In Dobbs v. Jackson Women’s Health Organization, the Supreme Court held in June that the U.S. Constitution “does not confer a right to abortion” and, therefore, abortion advocates will be challenging pro-life laws in state courts under state constitutions.
On Thursday, the Idaho Supreme Court upheld that state’s ban on abortion, holding that “we cannot read a fundamental right to abortion into the text of the Idaho Constitution.” (On the same day, the South Carolina Supreme Court came to the opposite conclusion about that state’s constitution.)
They would become effective, the laws stated, when the Supreme Court overruled Roe v. Wade, its 1973 decision inventing a right to abortion. By doing so in Dobbs, the court returned “the authority to regulate abortion … to the people and their elected representatives.”
Planned Parenthood sued, claiming that those laws violated the Idaho Constitution.
Idaho is one of 47 states with a constitution that does not explicitly protect a right to abortion. Nor is it one of the 12 states in which the state supreme courts had already interpreted other constitutional provisions to do so.
Planned Parenthood wanted Idaho to join that list by finding an implicit right to abortion in Article I, Section 1 of the Idaho Constitution, which recognizes “inalienable rights” including “enjoying and defending life and liberty.”
In Planned Parenthood v. State of Idaho, by a 3-2 vote, the state Supreme Court declined to do so.
In her majority opinion, Justice Robyn Brody first explained that the Idaho Constitution must be interpreted “based on the plain and ordinary meaning of its text, as intended by those who framed and adopted the provision at issue.”
As a result, Brody wrote, “for us to read a fundamental right into the Idaho Constitution, we must examine whether the alleged right is so ‘deeply rooted’ in the traditions and history of Idaho at the time of statehood that we can fairly conclude that the framers and adopters of the Inalienable Rights Clause intended to implicitly protect that right.”
Brody’s opinion is especially instructive because she thoroughly presented why this is the proper approach to determining whether a written constitution protects unwritten rights. “[O]ur duty as the judicial branch [is] to sustain the law—not to promote our personal policy preferences. If we were to jettison that disciplined approach … the Idaho Constitution would no longer be the voice of the people of Idaho—it would be effectively replaced by the voice of a select few sitting on this Court.”
Planned Parenthood also argued that a right to abortion could be found in Article I, Section 21, which mirrors the U.S. Constitution’s Ninth Amendment: “The enumeration of rights shall not be construed to impair or deny other rights retained by the people.”
Brody rejected the notion that this was “intended to be a repository of implicit substantive rights.” Instead, it is an “interpretive instruction” that the listing of rights “does not mean that any unlisted right is insecure or unprotected.”

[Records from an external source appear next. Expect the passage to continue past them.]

First-principles data

Crystal & Case & Method & Remark & Result \\
\hline
H-free amorphous silicon oxycarbide with 9 at.% C (Si$_{42}$C$_{10}$O$_{64}$ model) & reaction Si-O + H2O → Si-OH + H-O of one molecule with one Si-O bond, for one representative 1.61 Å Si–O bond, attacked Si coordinated by 4 O, leaving O by 2 Si, Si–O–Si angle 129° & PBE0-D3(BJ) on r2SCAN+rVV10 geometries & the glass is a bond-switching model; the attacked bond doesn't fully break & theoretical E$_{g}$ (Γ point, TS) 6.84 eV; theoretical E$_{g}$(Γ) of the product cell 6.82 eV \\
aqueous reaction of the H$_{2}$PO$_{4}$⁻ anion with Zn(OH)(H$_{2}$O)$_{2}$-OZn(OH)(H$_{2}$O)$_{2}$ (a model cluster for oxides of In, Ga, Zn or Sn, including IGZO and ITO) that breaks the Zn-O bond & 3 additional explicit H₂O, etchant at 1 mol L⁻¹, path starting with binding of the new group at the metal center & LC-ωPBE-D3(BJ)/SMD//B3LYP-D4 & this method missed its lab check; no saddle was found, so a constrained structure stands in for it; includes the metal's uptake of water; the metal may hold too few waters; forms with a further bridge, which can be much lower, were left out & relative free energy of TS2 at 25 °C (Zn-O bond formation, separated reactants taken as zero) -18.8 kJ/mol \\
clean ruthenium (0001) surface & dicarbonyl(cyclopentadienyl)cobalt adsorbed, in-plane cell area 1.01 nm² & transition-state theory on rev-vdW-DF2//r2SCAN+rVV10 & this method missed its lab check on desorption & E$_{a}$(molecular desorption, 250 °C) in the Arrhenius rate law 3.31 eV; log10 k$_{des}$ (k$_{des}$ in s⁻¹) for desorption of the intact molecule at 150 °C -20.0; log10 k$_{des}$ (k$_{des}$ in s⁻¹) for desorption of the intact molecule at 250 °C -12.5; log10 k$_{des}$ (k$_{des}$ in s⁻¹) for desorption of the intact molecule at 350 °C -7.4; log10 k$_{des}$ (k$_{des}$ in s⁻¹) for desorption of the intact molecule at 450 °C -3.7 \\
gas-phase reaction P(tBu)3 → PH(tBu)2 + Me2C=CH2 & - & ωB97M(2)//PBE0-D3(BJ) & not checked against measurements & single-step barrier height in enthalpy at 298 K 284.0 kJ/mol \\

crystal & symmetry & system & experiment & method & remark & result \\
\hline
hexagonal Ru3Si2Y & No. 191 & ε_biax = -3% in the (0001) plane & - & GGA-PBEsol & doubtful: the k-mesh, or the interpolation on it, may be too coarse & DOS within ~0.2 eV of E_F 0.913 states/eV per atom \\
tetragonal AgF4Sc & No. 123 & - & - & r2SCANh & - & calculated smallest valence-to-conduction band gap at the same k-point 4.086 eV \\
zinc-blende Si0.5Ge0.5 & No. 216 & - & Si0.5Ge0.5 (alloy, amorphous): optical gap = 1.43 eV (film, hydrogenated a-Si,Ge:H, about 50 at.% Ge, magnetron sputtered, Tauc plot) & GW (G0W0@PBEsol) & - & calculated band-gap energy 0.9 eV \\
tetragonal LiNi2O4Sb & No. 129 & - & - & PBE+U & - & cell volume per atom 13 Å^3/atom \\
trigonal ordered W0.5Mo0.5Al5 & No. 149 & under an applied pressure of 16 GPa & - & PW91 & - & DOS within ~0.4 eV of E_F 0.164 states/eV per atom \\
orthorhombic CuNi & No. 65 & - & - & GGA-PBE & - & mean Fermi speed 3.543 10⁵ m/s \\
orthorhombic Cd2SSn2Te3 & No. 47 & keeping the Ge2Sn2STe3 lattice & - & GGA-PBEsol & - & calculated band-gap energy 0.0 eV \\
orthorhombic RuS4Ti & No. 65 & under an applied pressure of 2.5 GPa & - & MACE-MPA-0 (machine-learned potential) & - & cell volume per atom 18 Å^3/atom \\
Simulation summary

DFT-HSE06 predicts that Zn_i diffusion in α-quartz SiO2 (q=+2) (remark: this method missed its lab check) has an energy barrier to migration along [0 0 1] of 0.11 eV. DFT-HSE06 gives diffusion of In-site Ca via In vacancies in bixbyite In2O3 (q=-4) (remark: The guest and the vacancy have formal charges of one sign, so they may repel, and be kept together only by the definition; this method missed its lab check) a three-dimensional diffusion barrier of 2.17 eV. DFT-HSE06 predicts that Cl migration by the vacancy mechanism in CaF2 in Fm-3m (fluorite-type, on F's site, paired with a vacancy of F, charge +1) has a three-dimensional migration energy of 0.46 eV and a highest saddle-point energy for solute jumps of 0.19 eV. DFT-r2SCAN gives diffusion of Ti-site Al via Ti vacancies in rocksalt TiN (remark: The lowest form has the vacancy as far from the guest as the definition allows, so they may repel, and be kept together only by the definition) a three-dimensional migration energy of 3.80 eV and a highest saddle-point energy for solute jumps of 2.44 eV. RPA+ on r2SCAN's orbitals gives S_i diffusion in zincblende BN (q=0) (remark: this method missed its lab check) a three-dimensional diffusion barrier of 4.74 eV. CCSD(T) embedded in RPA+ predicts that Mg migration by the interstitial mechanism in InGaZnO4 (ordered crystalline, charge +2) (remark: this method missed its lab check) has an energy barrier to migration along [0 1 0] of 0.84 eV. DFT-HSE06 gives Si_i diffusion in bulk 2H-WS2 (q=+2) (remark: r2SCAN's barrier changed by -0.11 eV from the smaller supercell to the larger, so it may not be converged in the cell's size) an E_mig within the (0 0 1) plane of 1.30 eV. RPA+ on r2SCAN's orbitals predicts that In_i diffusion in corundum Al2O3 (q=+1) (remark: this method missed its lab check) has an energy barrier to migration along [0 0 1] of 1.67 eV. r2SCAN on a learned potential's paths gives Bi vacancy hopping in Bi2O2Te in I4/mmm (ion charge: 3, path: the easiest) an activation energy for migration of 2.39 eV. DFT-r2SCAN predicts that Co_i diffusion in bulk 2H-WSe2 (q=0, unpaired electrons: 1) (remark: At the lowest form or the saddle a carrier is only weakly bound, and spreads over much of the supercell; this method missed its lab check) has an E_mig (within the (0 0 1) plane) of 1.01 eV. r2SCAN on a learned potential's paths predicts that Ag vacancy hopping in Pd2Ag5Al in Pbam (path: the easiest) has an activation energy for migration of 0.33 eV. HSE06 on a learned potential's paths predicts that Bi vacancy hopping in rhombohedral Bi2Se3 in R-3m (ion charge: 3, path: the easiest) has an activation energy for migration of 1.34 eV.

In light of this instruction, Brody explained, the only fundamental rights implicit in the Inalienable Rights Clause are those that “existed in 1889 when the people ratified that provision.” This helps “avoid subjective injections of what we think ‘fair,’ ‘just,’ or ‘good policy’ to reach a desired outcome.”
Brody considered “the relevant history and traditions of Idaho [that] show abortion was viewed as an immoral act and treated as a crime.” She concluded that “a ‘right to abortion’ is not part of Idaho’s ‘ordered liberty’ such that it could be implicitly protected by, and read into, the Inalienable Rights Clause … as a fundamental right.”
Brody also addressed arguments by the two dissenting justices. She noted that Justice John Stenger advocated creating a right to abortion “that goes far beyond the holding of Roe v. Wade.”
And Brody rejected Justice Colleen Zahn’s suggestion that “the meaning of Idaho’s Constitution must change with the times,” as well as the speculation by both dissenters that a future legislature might enact even more restrictive abortion laws.
“What the legislature might do in the future does not drive our decisions,” Brody wrote, “We issue opinions based on actual cases and controversies that come before us today—not the hypothetical fears of tomorrow.”
This decision, and Brody’s exhaustive 106-page opinion explaining it, are models for the supreme courts in other states to follow. Like the U.S. Supreme Court did in Dobbs, it rigorously refused to veer into personal views or agendas, recognizing that the people and their elected representatives, not judges, have authority to handle such challenging issues.